Bio:
Emily Shepard was born in Boston, Massachusetts and attended Middlebury College in Vermont, where she majored in history, and began her fine art studies. She pursued further work in printmaking at Boston’s School of the Museum of Fine Arts and Massachusetts College of Art, and after moving to Colorado, studied drawing at CU Boulder and book arts at Naropa University. Later, she relocated to the San Francisco Bay Area to attend the California College of the Arts, where she received an MFA with Distinction in work that integrated printmaking, book arts and sculpture. Shepard was honored with the Barclay Simpson Award, and has shown her work locally and nationally in juried exhibitions, including the Crocker-Kingsley exhibition in Sacramento and on Artsy with Jen Tough and the Artist Alliance. She is a member of the artist-run gallery, Mercury20 in Oakland, CA. Her work is included in private and corporate collections.
Shepard is a year round, wetsuit–free swimmer in the San Francisco Bay, where the shifting seasons of cold, tides and currents wake up her senses and inform her art. She shares her artistic space with her five time Grammy winning husband.
Artist Statement:
My work is about connection and communication – I look for unexpected relationships and poetic through lines. I construct my art from surfaces on which I've painted, marked, or drawn, and cut out or “harvest” sections that are most alive and unmannered. These are the raw materials from which I build collages and assemble paintings. The marks and elements are in dialogue with one another, and held in place with thread, glue or tacks.

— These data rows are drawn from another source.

Computed values

Compound & Symmetry & Case & measured & Method & Remark & Result \\
\hline
VSnTaS6 & P3m1 & - & - & HSE06 hybrid DFT & - & computed electronic band gap 0.00 eV \\
ZnNi₆Mo & P4/mmm & - & - & DFT (PBEsol) & - & single-crystal elastic constant C44 144.6 GPa; Poisson's ratio νH in the Hill approximation 0.294; polycrystalline longitudinal elastic wave velocity vl 6.218 km s⁻¹; shear sound speed (polycrystalline) 3.357 km s⁻¹; elastic-constant Debye temperature TD 499.3 K \\
Mn2CoGa & F-43m & +2.4% biaxial strain in the (001) plane & - & PBEsol+SOC & - & DOS near EF (about ±0.2 eV) 1.069 states/eV per atom; maximum site-projected spin moment 3.112 μB; largest single-atom μ_orb (magnitude) 0.059 μB \\
Cd₃SrO₄ & Pm-3m & - & - & optB86b-vdW & - & DOS near EF (about ±0.2 eV) 0.159 states/eV per atom \\
InGa3NSb3 & Cm & - & - & r2SCAN meta-GGA & - & formation enthalpy 0.15 eV atom⁻¹ \\
MgLi₂Br₄ & Cmmm & +0.75% shear deformation between [100] and [001] & - & HSE06 hybrid DFT & without LO-TO splitting & maximum zone-center phonon frequency (no LO-TO splitting) 334 cm-1 \\
Co₃WTi₄ & P4/mmm & - & - & SevenNet-l3i5 (machine-learned potential) & - & formation enthalpy -0.37 eV atom⁻¹ \\
BiNb₂Li₃O₉ & P-3m1 & - & - & MACE-MPA-0 (machine-learned potential) & - & mean atomic volume 13.5 Å^3/atom \\
WAlScO₆ & P-31c & - & - & BEEF-vdW & - & directionally averaged hole effective mass (harmonic mean) 2.213 m_0; isotropic shear modulus μ (Hill approximation) 87.72 GPa; aggregate Young's modulus Y (VRH) 223.8 GPa; single-crystal elastic constant C11 331.2 GPa; single-crystal elastic constant C12 133.3 GPa \\
La₂Ag₂SiZn & P3m1 & - & - & HSE03 & - & computed electronic band gap 0.00 eV \\
Mo2RhNi & Pmmm & - & - & DFT (PBEsol) & - & shear sound speed (polycrystalline) 3.458 km s⁻¹; elastic-constant Debye temperature TD 482.4 K \\
Ti₃Zr & Cmcm & - & - & DFT-LDA & - & DOS near EF (about ±0.2 eV) 1.296 states/eV per atom \\
aluminum arsenate & P3₁21 & (0001) in-plane biaxial strain of +1.5%, no out-of-plane cell relaxation & - & HSE06 hybrid DFT & without LO-TO splitting & maximum zone-center phonon frequency (no LO-TO splitting) 1049 cm-1 \\
Mo₃TaZr₂ & P2/m & - & - & DFT (PBEsol) & - & min. optical phonon freq. at Γ (imag. as negative) 82.10 cm-1; electron-phonon interaction constant lambda 0.872; electron mean free path at 300 K 3.487 nm \\
PbSiGe6 & I-4 & - & - & HSE06 hybrid DFT & - & mean atomic volume 24.4 Å^3/atom \\
hawleyite (cadmium sulfide) & - & +2.25% shear deformation between [001] and [110] & unstrained CdS (sphalerite, F-43m): band gap = 2.4 eV & SCAN0 & - & computed Eg (direct) 2.936 eV \\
DFT results

Sn6SiO8 (P63mc), electrons
functional: r²SCAN with spin–orbit coupling
Seebeck coefficient at 300 K (doping 1e+18 per cm³): -499 μV/K
Seebeck coefficient at 300 K (doping 1e+19 per cm³): -304 μV/K
Seebeck coefficient at 300 K (doping 1e+20 per cm³): -138 μV/K
Seebeck coefficient at 300 K (doping 1e+21 per cm³): -28 μV/K

Ba3S6ScY (R-3c), free holes
functional: r²SCAN with spin–orbit coupling
Seebeck coefficient at 300 K (doping 1e+18 per cm³): 664 μV/K
Seebeck coefficient at 300 K (doping 1e+19 per cm³): 467 μV/K
Seebeck coefficient at 300 K (doping 1e+20 per cm³): 280 μV/K
Seebeck coefficient at 300 K (doping 1e+21 per cm³): 128 μV/K

Au2CaF8 (I422), n-type conduction
functional: HSE06 with spin–orbit coupling
Seebeck coefficient at 300 K (doping 1e+18 per cm³): -688 μV/K
Seebeck coefficient at 300 K (doping 1e+19 per cm³): -490 μV/K
Seebeck coefficient at 300 K (doping 1e+20 per cm³): -295 μV/K
Seebeck coefficient at 300 K (doping 1e+21 per cm³): -124 μV/K

AsIn3Se3 (Cm), n-type conduction
functional: HSE06 with spin–orbit coupling
Seebeck coefficient at 300 K (doping 1e+18 per cm³): -225 μV/K
Seebeck coefficient at 300 K (doping 1e+19 per cm³): -76 μV/K
Seebeck coefficient at 300 K (doping 1e+20 per cm³): -22 μV/K

S3TeZr2 (C2/m), n-type conduction
functional: r²SCAN with spin–orbit coupling
remark: The undoped crystal's own electrons and holes change the coefficient by 10 μV/K or more up to 10¹⁹ per cm³ at 300 K, up to 10²⁰ at 600 K and up to 10²¹ at 900 K, and the second set's often at heavier doping and lower temperature too. Those values, of which some even have their sign reversed, hang on the gap, and on giving electrons and holes the same relaxation time. r2SCAN usually makes a gap too narrow. HSE06 gives these bands a gap of 0.39 eV
Seebeck coefficient at 300 K (doping 1e+18 per cm³): 108 μV/K
Seebeck coefficient at 300 K (doping 1e+19 per cm³): -131 μV/K
Seebeck coefficient at 300 K (doping 1e+20 per cm³): -193 μV/K
Seebeck coefficient at 300 K (doping 1e+21 per cm³): -77 μV/K

O8Sr2Ti3 (C2/m), free holes
functional: r²SCAN with spin–orbit coupling
Seebeck coefficient at 300 K (doping 1e+18 per cm³): 692 μV/K
Seebeck coefficient at 300 K (doping 1e+19 per cm³): 494 μV/K
Seebeck coefficient at 300 K (doping 1e+20 per cm³): 297 μV/K
Seebeck coefficient at 300 K (doping 1e+21 per cm³): 118 μV/K

half-Heusler FeTeTi, n-type conduction
functional: r²SCAN with spin–orbit coupling
remark: The undoped crystal's own electrons and holes change the coefficient by 10 μV/K or more up to 10¹⁸ per cm³ at 900 K, and the second set's often at heavier doping and lower temperature too. Those values hang on the gap, and on giving electrons and holes the same relaxation time. r2SCAN usually makes a gap too narrow
Seebeck coefficient at 300 K (doping 1e+18 per cm³): -547 μV/K
Seebeck coefficient at 300 K (doping 1e+19 per cm³): -350 μV/K
Seebeck coefficient at 300 K (doping 1e+20 per cm³): -167 μV/K
Seebeck coefficient at 300 K (doping 1e+21 per cm³): -56 μV/K

K2Zr(IO3)6 (R-3), electrons
functional: HSE06 with spin–orbit coupling
Seebeck coefficient at 300 K (doping 1e+18 per cm³): -674 μV/K
Seebeck coefficient at 300 K (doping 1e+19 per cm³): -476 μV/K
Seebeck coefficient at 300 K (doping 1e+20 per cm³): -279 μV/K
Seebeck coefficient at 300 K (doping 1e+21 per cm³): -84 μV/K

2H-CuGaO2, free holes
functional: r²SCAN with spin–orbit coupling
remark: The undoped crystal's own electrons and holes change the coefficient by 10 μV/K or more up to 10¹⁸ per cm³ at 900 K, and the second set's often at heavier doping and lower temperature too. Those values hang on the gap, and on giving electrons and holes the same relaxation time. r2SCAN usually makes a gap too narrow. HSE06 gives these bands a gap of 2.44 eV
Seebeck coefficient at 300 K (doping 1e+18 per cm³): 844 μV/K
Seebeck coefficient at 300 K (doping 1e+19 per cm³): 646 μV/K
Seebeck coefficient at 300 K (doping 1e+20 per cm³): 447 μV/K
Seebeck coefficient at 300 K (doping 1e+21 per cm³): 245 μV/K

BaBr6Th (Pmma), n-type conduction
functional: HSE06 with spin–orbit coupling
Seebeck coefficient at 300 K (doping 1e+18 per cm³): -545 μV/K
Seebeck coefficient at 300 K (doping 1e+19 per cm³): -348 μV/K
Seebeck coefficient at 300 K (doping 1e+20 per cm³): -167 μV/K

soluble anhydrite (CaO4S) (P6_222), free holes
functional: r²SCAN with spin–orbit coupling
Seebeck coefficient at 300 K (doping 1e+18 per cm³): 670 μV/K
Seebeck coefficient at 300 K (doping 1e+19 per cm³): 472 μV/K
Seebeck coefficient at 300 K (doping 1e+20 per cm³): 278 μV/K
Seebeck coefficient at 300 K (doping 1e+21 per cm³): 112 μV/K

pyrochlore In2O7Pt2, n-type conduction
functional: r²SCAN with spin–orbit coupling
Seebeck coefficient at 300 K (doping 1e+18 per cm³): -556 μV/K
Seebeck coefficient at 300 K (doping 1e+19 per cm³): -370 μV/K
Seebeck coefficient at 300 K (doping 1e+20 per cm³): -245 μV/K
Seebeck coefficient at 300 K (doping 1e+21 per cm³): -192 μV/K

MgO2Zn (Pna2_1), n-type conduction
functional: HSE06 with spin–orbit coupling
Seebeck coefficient at 300 K (doping 1e+18 per cm³): -351 μV/K
Seebeck coefficient at 300 K (doping 1e+19 per cm³): -166 μV/K
Seebeck coefficient at 300 K (doping 1e+20 per cm³): -46 μV/K

RbH2PO4·H2O (P21/c), electrons
functional: r²SCAN with spin–orbit coupling
Seebeck coefficient at 300 K (doping 1e+18 per cm³): -405 μV/K
Seebeck coefficient at 300 K (doping 1e+19 per cm³): -214 μV/K
Seebeck coefficient at 300 K (doping 1e+20 per cm³): -69 μV/K

Bi2O6PdZn (R3), n-type conduction
functional: HSE06 with spin–orbit coupling
Seebeck coefficient at 300 K (doping 1e+18 per cm³): -519 μV/K
Seebeck coefficient at 300 K (doping 1e+19 per cm³): -323 μV/K
Seebeck coefficient at 300 K (doping 1e+20 per cm³): -145 μV/K
Seebeck coefficient at 300 K (doping 1e+21 per cm³): -38 μV/K

LaAgOS (P4/nmm), electrons
functional: r²SCAN with spin–orbit coupling
Seebeck coefficient at 300 K (doping 1e+18 per cm³): -371 μV/K
Seebeck coefficient at 300 K (doping 1e+19 per cm³): -184 μV/K
Seebeck coefficient at 300 K (doping 1e+20 per cm³): -57 μV/K

Mg2SSe2Zn (Cmc2_1), free holes
functional: HSE06 with spin–orbit coupling
Seebeck coefficient at 300 K (doping 1e+18 per cm³): 532 μV/K
Seebeck coefficient at 300 K (doping 1e+19 per cm³): 338 μV/K
Seebeck coefficient at 300 K (doping 1e+20 per cm³): 171 μV/K
Seebeck coefficient at 300 K (doping 1e+21 per cm³): 57 μV/K

L12 Pd3Sn, n-type conduction
functional: r²SCAN with spin–orbit coupling
remark: The undoped crystal's own electrons and holes change the coefficient by 10 μV/K or more up to 10²¹ per cm³ at 300 K, up to 10²¹ at 600 K and up to 10²¹ at 900 K, and the second set's often at heavier doping and lower temperature too. Those values, of which some even have their sign reversed, hang on the overlap, and on giving electrons and holes the same relaxation time
Seebeck coefficient at 300 K (doping 1e+18 per cm³): 43 μV/K
Seebeck coefficient at 300 K (doping 1e+19 per cm³): 43 μV/K
Seebeck coefficient at 300 K (doping 1e+20 per cm³): 42 μV/K
Seebeck coefficient at 300 K (doping 1e+21 per cm³): 1 μV/K

double perovskite La2LiO6Sb, n-type conduction
functional: HSE06 with spin–orbit coupling
Seebeck coefficient at 300 K (doping 1e+18 per cm³): -462 μV/K
Seebeck coefficient at 300 K (doping 1e+19 per cm³): -267 μV/K
Seebeck coefficient at 300 K (doping 1e+20 per cm³): -106 μV/K
Seebeck coefficient at 300 K (doping 1e+21 per cm³): -21 μV/K

Ba2ZnUO6 (Fm-3m), holes
functional: r²SCAN with spin–orbit coupling
Seebeck coefficient at 300 K (doping 1e+18 per cm³): 666 μV/K
Seebeck coefficient at 300 K (doping 1e+19 per cm³): 468 μV/K
Seebeck coefficient at 300 K (doping 1e+20 per cm³): 275 μV/K
Seebeck coefficient at 300 K (doping 1e+21 per cm³): 113 μV/K

K4Be3O5 (C2/c), electrons
functional: r²SCAN with spin–orbit coupling
Seebeck coefficient at 300 K (doping 1e+18 per cm³): -409 μV/K
Seebeck coefficient at 300 K (doping 1e+19 per cm³): -218 μV/K
Seebeck coefficient at 300 K (doping 1e+20 per cm³): -68 μV/K

Cd4BeS5 (I-4), holes
functional: HSE06 with spin–orbit coupling
Seebeck coefficient at 300 K (doping 1e+18 per cm³): 589 μV/K
Seebeck coefficient at 300 K (doping 1e+19 per cm³): 392 μV/K
Seebeck coefficient at 300 K (doping 1e+20 per cm³): 210 μV/K
Seebeck coefficient at 300 K (doping 1e+21 per cm³): 75 μV/K

AsGaO4 (C222_1), free holes
functional: HSE06 with spin–orbit coupling
remark: The holes are so heavy that they may hop rather than move in bands, which the calculation assumes
Seebeck coefficient at 300 K (doping 1e+18 per cm³): 746 μV/K
Seebeck coefficient at 300 K (doping 1e+19 per cm³): 548 μV/K
Seebeck coefficient at 300 K (doping 1e+20 per cm³): 354 μV/K
Seebeck coefficient at 300 K (doping 1e+21 per cm³): 180 μV/K

LaNb3O9 (P21/m), electrons
functional: r²SCAN with spin–orbit coupling
Seebeck coefficient at 300 K (doping 1e+18 per cm³): -597 μV/K
Seebeck coefficient at 300 K (doping 1e+19 per cm³): -401 μV/K
Seebeck coefficient at 300 K (doping 1e+20 per cm³): -219 μV/K
Seebeck coefficient at 300 K (doping 1e+21 per cm³): -78 μV/K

Text and letterforms interest me. My goal is to abstract them, to have their form disintegrate into merely a shape, divorced from it’s prior life. Elements of communication are reduced to rubble, and gestural marks stand in for words, existing below the surface of complete comprehension, like hearing a muttered phrase but unable to decipher its meaning, or misinterpreting the intent.
I often use found paper from accounting ledgers, antique encyclopedias, flash cards, or index cards. I’m drawn to these sources for the authority or structure they imply, which I push against. My work offers instead an internal way to understand what is known, and to reflect on being present and embodied.